SLAC Today logo

New Data Silos to Expand SLAC Scientific Data Capacity

(Photo - old data silos)
The data silo "Johnny5" is set for retirement after about two decades. (Photo courtesy SLAC Computing.)

SLAC has certain things in great abundance. One of them is data, particularly from scientific experiments such as BaBar. Much of SLAC's data is stored on electronic disks, but these are pricey, big on energy consumption and prone to failure.

To cope with SLAC's vast arsenal of facts and figures, the computing department houses six data silos containing collectively around twenty-two thousand 200-gigabyte tapes, and around five thousand 20-gigabyte tapes. Though they are slower than disks, tapes are better for long term archival of data and more durable. Now, the six tape-based data silos are being replaced with newer, more compact storage structures.

"We're going through a big change," said Randy Melen, from the computing department. As SLAC science grows in scope, particularly with the Linac Coherent Light Source, the computing department must adjust its resources. "Before the end of the year, we'll get rid of all of [the old silos]."

All data from one data silo was already transferred at the end of May. Then the silo was disassembled and removed from the computing building. The days for the remaining five silos are numbered. These silos have been around so long—more than twenty years—that two of them have names: Johnny and Carlos. Nearing their expected lifespan, the old silos are ready for retirement.

(Photo - inside a data silo)
Inside one of the original data silos. (Photo courtesy SLAC Computing.)

"There's a desire to have a more sustainable computing environment," said Norm Ringgold from the computing department. Considering the ever-expanding science going on at SLAC, the need for data storage will continue to balloon. These silos also hold data from the Linac Coherent Light Source and Fermi Telescope, in addition to backup tapes for Unix and Windows systems. "This gains us a whole bunch of computing space and power."

These circular data warehouses each hold more than four thousand tapes. A robot, stationed in the center, pulls out tapes according to location, and delivers them to a cabinet where the data can be accessed. Once the data transfer is complete, the robot returns the tape to an empty space inside the silo.

Before the remaining five silos are decommissioned and hauled away, the remaining data must be transferred to new silos. That means transferring two petabytes of data—equivalent to 2,000 terabytes or 2x1015 bytes. Currently, there are six data streams between the old and new silos, with the new system gradually soaking up two decades worth of SLAC science. The entire transfer project will take nearly a year.

The new silos, in addition to a more compact design, will also require less power than their predecessors, and house a total of 13,000 tapes. A mesh screen allows a peek inside to see the robots buzzing from one end of the u-shape structure to another. There are four rows of robots, which deliver tape drives to a cabinet. Quicker tape drives and robots will make accessing data four times faster than it was in the old data silos.

While around the same size as the old tape drives, the new ones will hold one terabyte of data, rather than 200 gigabytes—increasing the data storage capacity by a factor of five.

Removing these silos will also clear about 1,500 square feet of space, which is designated for expanding existing scientific projects and adding computing resources for new researchers and future projects.

"We've got plenty that will gobble up that space," Ringgold said.

—Julie Karceski
  
SLAC Today, June 17, 2010
——
** About this task **
According to the article on SLAC's data silos, how many square feet of space will be cleared by removing the old silos?
——
Relaxed point defects in GeCd14Se16 (I-42m)

Each is one defect in a periodic cell, named by the atoms that it adds and removes. Nearby atoms may have rearranged, and its site needn't be the most stable one. Unless it was free, the lattice is the bulk crystal's, which may come from another functional.

One interstitial Cu atom (Cd28CuGe2Se32, net moment 0.8 μB), relaxed in r2SCAN+rVV10 with the lattice free:
63
Lattice="-12.0688 0 0 0 -12.0688 0 0 0 12.0805" pbc="T T T"
Cd -8.939 -8.94 0.016
Cd -3.127 -3.129 0.016
Se -7.343 -7.344 1.273
Se -4.724 -4.725 1.273
Se -10.595 -10.596 1.406
Se -1.472 -1.473 1.406
Se -4.528 -10.529 1.518
Se -1.539 -7.539 1.518
Se -10.528 -4.53 1.518
Se -7.538 -1.54 1.518
Cd -6.195 -8.974 2.882
Cd -8.973 -6.196 2.882
Cd -3.094 -5.873 2.882
Cd -5.871 -3.095 2.882
Cd -2.969 -11.995 3.033
Cd -0.073 -9.099 3.033
Cd -11.994 -2.97 3.033
Cd -9.098 -0.074 3.033
Se -7.547 -10.556 4.478
Se -10.555 -7.548 4.478
Se -1.511 -4.521 4.478
Se -4.52 -1.513 4.478
Se -1.405 -10.663 4.632
Se -4.649 -7.418 4.614
Se -7.417 -4.65 4.614
Se -10.661 -1.406 4.632
Cd -9.094 -9.095 6.008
——
** Task result **
About 1,500 square feet.